AGE / VALUE:   Raleigh Super Gran Prix posted by: Mark Kalmus on 3/11/2002 at 7:47:35 PM
I have a Gold Raleigh Super Gran Prix that I purchased new in 1980 or 1981. How can I find the precise age and value? Where can I locate repair documentation? The rear hub ring loosens on long rides and I have to repack the bearings.

Thanks in advance.

   RE:AGE / VALUE:   Raleigh Super Gran Prix posted by wellesley on 3/14/2002 at 9:16:47 PM
I bought one last year at the thrift shop for $24.

No rust, apparently not ridden much. I just bought
it for parts and junked the frame.

VINTAGE LIGHTWEIGHTS:   531 BCA posted by: Dan on 3/10/2002 at 8:40:57 PM
I bought a BCA brand 531 tubed roadbike in 1986 which I still own. Is there a story behind the company, are they still around, and who made their Reynolds built bike's ? I believe the company was in Bethleham, PA. I had seen lower end model's sold mostly in LBS's but my 531 built had early Shimano 105 scroll group and Takagi crankset all for around $600. Where and who may have built these 531 frames for BCA ?

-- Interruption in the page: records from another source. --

We ran MACE-MPA-0 (machine-learned potential) on ordered Cd$_{0.5}$Zn$_{0.5}$S in P3m1 and found that its average volume per atom is 23.1 Å^3/atom.

We ran r2SCAN meta-GGA on Zn2Pt16Si9 in P1 (far pair) and found that its N(E) within ~0.4 eV of E$_F$ is 0.234 states/eV per atom.

We ran HSE06 hybrid DFT on a neutral Mg-on-Nb antisite in MgNbRuIr in F$\bar{4}$3m (32-atom cell, chemical potentials of the pure elements) (remark: doubtful: it includes the strain energy of another functional's geometry) and found that its E$_{form}$ is 1.63 eV.

We ran DFT (PBEsol) on SiC$_2$N$_4$ in Pn$\bar{3}$m and found that its C11 is 106.6 GPa, its C12 is 107.2 GPa and its C44 is -0.86 GPa.

We ran r2SCAN meta-GGA on a Ni-for-Co substitution in L21 MnCo$_2$Al (6.25% Ni-doped) and found that its N(E) within ~0.4 eV of E$_F$ is 0.576 states/eV per atom, its DOS spin polarization near E$_F$ is 37.68 %, its total spin magnetic moment of the cell is 33.49 μ_B and its maximum local spin moment is 2.855 μ_B.

We ran r2SCAN meta-GGA on a neutral Si monovacancy in Ti$_2$PdSi$_2$ in P4/mbm (30-atom cell, chemical potentials of the pure elements) and found that its E$_{form}$ is 2.60 eV.

We ran HSE06 hybrid DFT on the (001) surface of WMo2Si6 in Fmmm (6.8 Å film) and found that its N(E) within ~0.2 eV of E$_F$ is 0.389 states/eV per atom.

When the (100) surface of MgPb2Sn2Se5 in Imm2 (8.3 Å film) is calculated with TASK, the electron affinity is 2.59 eV.

When the (001) Ir$_5$Rh$_4$ surface in I4/mmm (film thickness 3.8 Å) is calculated with r²SCAN+SOC, the electron work function is 5.33 eV.

We ran r²SCAN+D3(BJ) on a freestanding sheet of GeSSe in P2$_1$/c (1L nanosheet) and found that its ΔE$_f$ is -0.31 eV/atom.

When FrAu3Se2 in C2/m is calculated with PET-MAD-S 1.6 (machine-learned potential), the bulk modulus B$_0$ is 12 GPa.

We ran r2SCAN meta-GGA on a neutral O monovacancy (site 2 of 4) in HfVSi$_2$O$_7$ in C2 (33-atom cell, chemical potentials of the pure elements) and found that its E$_{form}$ is 6.10 eV.

We ran PBEsol+DMFT on a Mn-for-Co substitution (site 5 of 7) in Co$_7$Ni$_2$Cu in P3m1 (14.3% Mn-doped) and found that its maximum long-time d-shell magnetic moment in the paramagnetic phase is 0.785 μ_B and its max. instantaneous d moment is 2.219 μ_B.

We ran r2SCAN meta-GGA on a Ti-for-Y substitution in YCoSi in P4/nmm (sublattice concentration 1/8) and found that its N(E) within ~0.4 eV of E$_F$ is 0.709 states/eV per atom.

When Fe3Ni2Pt4 in Imm2 is calculated with DFT (PBEsol), the net spin moment is 1.26 Bohr magnetons per atom.

We ran r2SCAN meta-GGA on the (110) MgTaIr$_2$ surface in P4/mmm (film thickness 4.2 Å) and found that its electron work function is 4.41 eV.

When Ni substituting for Au in Y2Rh3Au in R-3m (1 in 4) is calculated with DFT-LDA (remark: doubtful: it includes the strain energy of another functional's geometry), the energy of substitution is 0.06 eV.

We ran r2SCAN meta-GGA on an Al-for-Ge substitution (site 1 of 3) in La$_2$Ni$_3$PtGe$_4$ in C222 (sublattice concentration 1/12) and found that its N(E) within ~0.4 eV of E$_F$ is 0.585 states/eV per atom.

When the neutral V(Tb) defect in AuNi₄Tb in F4̄3m (24-atom cell) is calculated with DFT (PBEsol), the mean outward relaxation of the nearest neighbours around the defect is -0.051 angstrom and the largest host-atom relaxation distance is 0.161 angstrom.

When a Zn-for-Ga substitution (next to 3 As and 1 Sb) in In$_2$GaAs$_2$Sb in P1 (sublattice concentration 1/6) is calculated with DFT-LDA (remark: doubtful: it includes the strain energy of another functional's geometry), the energy of substitution is 0.43 eV.

We ran r²SCAN+D3(BJ) on an O-for-Br substitution in vacancy-ordered double perovskite Cs$_2$TeBr$_6$ (sublattice concentration 1/24) and found that its energy of substitution is 1.05 eV.

When a freestanding sheet of ZrNiBi in Cmcm (1L nanosheet) is calculated with BEEF-vdW, the electron work function is 4.25 eV.

When La substituting for Sr in SrPt2Zn3 in P6/mmm (1 in 6) is calculated with optB86b-vdW, the N(E) within ~0.4 eV of E$_F$ is 0.389 states/eV per atom.

When Ni$_3$Pd$_3$AgBi in Amm2 is calculated with r2SCAN meta-GGA, the isotropic Poisson ratio (VRH) is 0.369, the longitudinal sound velocity v$_l$ (polycrystalline) is 4.281 km/s, the transverse sound velocity v$_t$ of the polycrystalline aggregate is 1.949 km/s and the elastic-constant Debye temperature T$_D$ is 266.9 K.

When ordered In$_{0.75}$Ga$_{0.25}$As in Amm2 is calculated with DFT (PBEsol), the Hill-averaged shear modulus G$_H$ is 17.07 GPa, the E$_{VRH}$ is 46.22 GPa, the isotropic Poisson ratio (VRH) is 0.354, the Vickers hardness H$_V$ from an empirical formula is 2.578 GPa, the longitudinal sound velocity v$_l$ (polycrystalline) is 3.794 km/s and the transverse sound velocity v$_t$ of the polycrystalline aggregate is 1.805 km/s.

When a sheet of WMo2S4Te2 in Cm (1 layer) is calculated with HISS+SOC, the electron effective mass m* is 0.38 mₑ.

We ran GLLB-SC on a sheet of SnZnSSe in P3m1 (2 layers) and found that its electron effective mass m* is 0.61 mₑ.

When Zr$_4$RuAlC$_2$ in P$\bar{6}$m2 is calculated with r2SCAN meta-GGA, the unit-cell edge length a is 3.281 angstrom and the cell parameter along the c axis is 14.12 angstrom.

When the (100) CoNi$_3$Cu$_2$ surface in Pmn2$_1$ (film thickness 6.2 Å) is calculated with DFT (PBEsol), the average nearest-neighbor distance is 2.374 angstrom, the film thickness (nucleus to nucleus) is 4.917 angstrom and the minimum atomic pair distance r$_{min}$ is 2.299 angstrom.

When a neutral Ba vacancy (9-fold site) in Ba3Mg2Cu2Sb4 in P-3m1 (44-atom cell) is calculated with DFT (PBEsol), the calculated energy separation between the highest filled and lowest empty states is 0.000 eV.

When a Zn-for-Al substitution (10-fold site) in Nb$_2$Al$_3$ in Fdd2 (sublattice concentration 1/18) is calculated with GAM, the energy of substitution is 0.37 eV.

When orthorhombic Mn₄Si₂Y in Cmmm is calculated with DFT-LDA (remark: doubtful: it includes the strain energy of another functional's geometry), the ΔE$_f$ is -0.55 eV/atom.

   RE:VINTAGE LIGHTWEIGHTS:   531 BCA posted by Chris on 3/11/2002 at 7:37:26 AM
Bicycle Corporation of America
2811 Brodhead Road
Bethlehem, PA 18017

   RE:RE:VINTAGE LIGHTWEIGHTS:   531 BCA posted by Stacey on 3/11/2002 at 12:01:59 PM
I dunno. Last summer I picked up a BCA road bike. After doing extensive internet research I came upon the information you offer, calling the number I was luaghed into oblivion by the party on the other end of the line. Between fits he managed to communicate that BCA had gone bankrupt years ago and wished me "Good luck finding any trace of them."

Just my experience.

   RE:VINTAGE LIGHTWEIGHTS:   531 BCA posted by Kevin K on 3/11/2002 at 9:12:10 PM
Hi. I picked up a Browning ( made for the firearms company ) a few years back. The lugs had the stamping BCA in them. Just another piece of the puzzle.

   RE:VINTAGE LIGHTWEIGHTS:   531 BCA posted by Dan on 3/12/2002 at 1:30:18 AM
The Browning was a bike I remember from the 70's bike boom era, unsure of the connection to Stacey and my BCA brand bike's pertaining to the lug ID. Stacey, could you give me some detail about your BCA, year, tubeset, groupo and even color? I really like the way the seatstays wrap to the front of seatlug on my model, a nice touch I'm thinking about adding when I begin my own framebuilding work this spring.

   RE:RE:VINTAGE LIGHTWEIGHTS:   531 BCA posted by Stacey on 3/12/2002 at 3:00:25 AM
I only had it a short time, turned it quick and doubled my money paid $5.00, got $10.00. Now I'm retired in Florida. LOL

From what I remember Dan, this wasn't a high end bike. No name Alloy hoops & hubs, Q/R in front, nuts in back. Interesting alloy sidepulls with a Q/R built into the caliper Nichi Chi or something like that was the branding. Bars were TTT and I think the frame was 1020, 1040 as were the forks. Deep Red Metalic & Silver, with Gold piping around the quite ornate lugs. This was a HUGE frame! The top tube seemed like it was almost to my navel and I'm a long legged 5' 10". As for the year, I don't know. I found the bike interesting because of it's Allentown, PA origin. I'm just down the highway in Quakertown. As an aside, Ross bicycles were also made in Allentown.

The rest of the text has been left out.